Flood Ahead

20 September 2021


Cogito Ergo Non Serviam

Putin's Party Wins Shady Russian Election


The United Russia Party is the faction of Vladimir Putin. In this weekend's election, it won a majority of the seats in the Duma. This is no surprise. The media environment, the state's repression of dissent, and fraudulent votes all weighed heavily against this being a free and fair election. United Russia took almost a majority of the popular vote, which will translate into more than 2/3 of the 450 seats. The Communists came second, and despite supporting Mr. Putin's agenda, they are alleging widespread cheating including ballot-box stuffing. No foreign observers from the Organization for Security and Cooperation in Europe were present, the first time sine 1993. Russia will stumble forward unchanged.
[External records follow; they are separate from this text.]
Calculated properties

Formula & Space group & Case & Functional & Remark & Average volume per atom [Å3/atom] & measured \\
\hline
V2WP3 & P-62c & - & LAK & - & 14.0 & - \\
ZrO2 & P42/nmc, No. 137 & +1.6% uniaxial strain along [100] & DFT-PBEsol & - & 11.2 & unstrained ZrO2 (P42/nmc): volume = 11.16 Å³/atom (diffraction) \\
Sm2Mn2Fe15 & R-3m, No. 166 & - & DFT-PBE & - & 13.1 & - \\
InGa3O6 & R3 & +1.5% biaxial strain in the (0001) plane & CHGNet 0.3.0 (machine-learned potential) & - & 11.0 & - \\
W4MoCAs4 & P3m1, No. 156 & -0.75% biaxial strain in the (11-20) plane & DFT-PBEsol & - & 14.5 & - \\
MgZn4O5 & I-4m2 & - & rigid-ion Morse (force field) & - & 11.7 & - \\
InAl4GaN6 & P3m1 & +2% biaxial strain in the (10-10) plane & DFT (LDA) & - & 11.5 & - \\
NiP2GeSe6 & C2, No. 5 & - & vdW-DF-C09 & - & 22.9 & - \\
CrB-type CuZr & - & -3% biaxial strain in the (100) plane & EAM (force field) & doubtful: it relaxed to a cell whose proportions differ from the given one's by over 8% & 17.6 & - \\
V2Nb3Ta2C7 & R3m, No. 160 & - & DFT-PBEsol & - & 10.4 & - \\
cubic perovskite PbMoO3 & Pm-3m & at 4 GPa & DFT-PBE & - & 12.7 & - \\
MgZnO2 & P3m1 & - & PW91 & - & 12.3 & - \\
Ga3AlSb4 & R3m & +2% uniaxial strain along [0001] & DFT-PBE & - & 30.4 & - \\
ScZnAlO4 & R3m, No. 160 & -3.6% biaxial strain in the (0001) plane & DFT-PBEsol & - & 10.3 & - \\
InB2As3 & P3m1 & - & DFT-r2SCAN & - & 18.5 & - \\
Ta2O4Te & C2/m & at 6 GPa & MACE-MPA-0 (machine-learned potential) & - & 16.6 & - \\
SnGeTe2 & Pm, No. 6 & - & DFT-PBEsol & - & 29.1 & - \\
TiTaNbCo9 & P4mm & -1.5% biaxial strain in the (110) plane & MACE-MPA-0 (machine-learned potential) & - & 11.8 & - \\
TiSi & Cmmm, No. 65 & -3% uniaxial strain along [001] & PET-OMAD-S (machine-learned potential) & - & 14.0 & - \\
Ti4Si3C & Fmmm & - & DFT-PBEsol & - & 13.4 & - \\
SnO2 & P6222, No. 180 & - & DFT-PBE & - & 23.2 & SnO2 (P42/mnm): volume = 11.92 Å³/atom (diffraction) \\
hexagonal Gd2O3 & - & -1% biaxial strain in the (0001) plane & SevenNet-l3i5 (machine-learned potential) & - & 14.4 & unstrained Gd2O3 (Ia-3): volume = 15.70 Å³/atom (diffraction) \\
Sr2TiGeO6 & Fm-3m, No. 225 & - & DFT-PBEsol & - & 11.4 & - \\
ThCr2Si2-type LaPd2As2 & - & - & DFT (LDA) & - & 18.5 & - \\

The media environment is the foundation of Mr. Putin's hold on the Russian people. The state-run media like Rossiya and Channel One provide the government's line with all the subtlety of the old Soviet propaganda machine. Those outlets enjoy the support of private news agencies like REN TV, which broadcast the very same perspectives and allegations. That would not be enough, however, to do Mr. Putin's dirty work if there were significant free, open opposition outlets. They are fewer and fewer. TV Rain, for instance, has about 2.3 million viewers. That is not much in a nation of 170 million.

The key to Mr. Putin's success here is the foreign agent law passed in 2012. Historian and author Ilya Yablokov wrote in the New York Times this morning, "Through the 'foreign agent law,' introduced in 2012 and initially aimed at foreign-funded media such as Voice of America and Radio Free Europe, the Kremlin has been able to decimate the ranks of independent media. Six outlets were given the designation this year, along with 19 journalists. For the smaller publications, it was the end. Bigger outlets, including Meduza, are scrapping for survival."
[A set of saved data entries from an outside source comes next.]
DFT results

We ran r2SCAN meta-GGA on ZnCd2MgSe4 in No. 82 and found that its E_form is -0.96 eV atom⁻¹.
We ran r2SCAN meta-GGA on Rh4Ca10O in No. 2 (NSP calculation) and found that its E_form is -0.67 eV atom⁻¹.
We ran r2SCAN meta-GGA on DyTaC2 in R-3m and found that its E_form is -0.66 eV atom⁻¹.
We ran r2SCAN meta-GGA on HgSr35Ba18O54 in No. 1 and found that its E_form is -2.83 eV atom⁻¹.
When Cs2S2 in Immm is calculated with r2SCAN+rVV10, the E_form is -1.15 eV atom⁻¹.
When BiAgPd2 in No. 225 is calculated with r2SCAN meta-GGA, the E_form is -0.19 eV atom⁻¹.
When V2Ti2ZnN3 in No. 194 is calculated with r2SCAN meta-GGA, the E_form is -1.36 eV atom⁻¹.
We ran r2SCAN meta-GGA on Ta32SnSr7O88 in No. 149 and found that its E_form is -3.18 eV atom⁻¹.
When skippenite (Bi2TeSe2) is calculated with optB86b-vdW, the E_form is -0.30 eV atom⁻¹. Measurements on it find a formation enthalpy of -128 kJ/mol, or -0.265 eV/atom.
We ran r2SCAN+U on CaMg4Fe3P16O48 in P-1 and found that its E_form is -2.55 eV atom⁻¹.
We ran r2SCAN meta-GGA on 4H-SnS2 in No. 186 and found that its E_form is -0.49 eV atom⁻¹. Experimentally, SnS2 (P-3m1) has a formation enthalpy of -154 kJ/mol, or -0.532 eV/atom (298 K).
When Zr2CBi in No. 194 is calculated with r2SCAN meta-GGA, the E_form is -0.76 eV atom⁻¹.
When AlFe3Si2 in No. 164 is calculated with r2SCAN meta-GGA, the E_form is -0.28 eV atom⁻¹.
We ran r2SCAN meta-GGA on RhCa in No. 63 and found that its E_form is -0.35 eV atom⁻¹.
When Al2MgSe4 in No. 166 is calculated with rev-vdW-DF2, the E_form is -0.98 eV atom⁻¹.
We ran HSEsol on Ge38Sb7AsI8 in No. 146 and found that its E_form is -0.10 eV atom⁻¹.
When In15Cd8RhGe8As32 in No. 1 is calculated with r2SCAN+rVV10, the E_form is -0.21 eV atom⁻¹.
When chalcopyrite CuInS2 in I-42d is calculated with r2SCAN meta-GGA, the E_form is -0.65 eV atom⁻¹. In the lab, CuInS2 (I-42d) shows a formation enthalpy of -221.7 kJ/mol.
When Mn3Ge5Br16 in No. 8 is calculated with r2SCAN meta-GGA, the E_form is -0.81 eV atom⁻¹.
We ran r2SCAN meta-GGA on CaCu4Al6 in P-6m2 and found that its E_form is -0.29 eV atom⁻¹.
When CuC2N3H2 in P-1 is calculated with r2SCAN+rVV10, the E_form is 0.06 eV atom⁻¹.
We ran HSE06+D3 on GeSiSe3 in No. 14 and found that its E_form is -0.28 eV atom⁻¹.
We ran r2SCAN meta-GGA on spinel Sc2MgTe4 and found that its E_form is -1.33 eV atom⁻¹.
When CaHg15Be16Te32 in I-4 is calculated with HSEsol, the E_form is -0.40 eV atom⁻¹.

That use of state power extends to preventing opposition leaders and their voters from getting access to the ballot and prevents them from holding rallies and demonstrations. Alexei Navalny, who is the main opposition leader these days, is in prison having survived an assassination attempt by Russian security services. Others have not been allowed to run for office. The Kremlin even took a voting app off the Apple and Google app stores. The app would have helped voters determine how best to vote tactically to prevent United Russia from winning seats.

Mr. Putin will get away with this again, like he has since he came to power. However, he is creating hostilities that may come back to bite him. The Washington Post reported, "Police cordoned off Pushkin Square in central Moscow after Communist Party chief Gennady Zyuganov called for protests to 'defend the election' Moscow Mayor Sergei Sobyanin denied Communist Party applications to stage protests Monday, Tuesday or Friday."

"We do not recognize the online voting information from Moscow now, and we will not do so in the future," deputy chairman of the Communist Party's Central Committee, Dmitry Novikov, told a news conference Monday. "The party saw the picture change after the online voting results were added."

This journal has no time for Russia's Communists, but when an authoritarian party allied with Mr. Putin calls him out, one cannot help but wonder what effect this will have in the long run.

Thanks to tinkering with the Russian constitution, Mr. Putin can hold office into 2036. Mr. Putin will almost certainly manage that given his control of the nation. However, he will be 84 by then and will need to have groomed a successor. That is one thing that dictators do not like to do because they become expendable.

He is Russia's answer to France's Louis XV, who said "apres moi, le deluge." After Mr. Putin, Russia will be lucky if what follows is only a flood.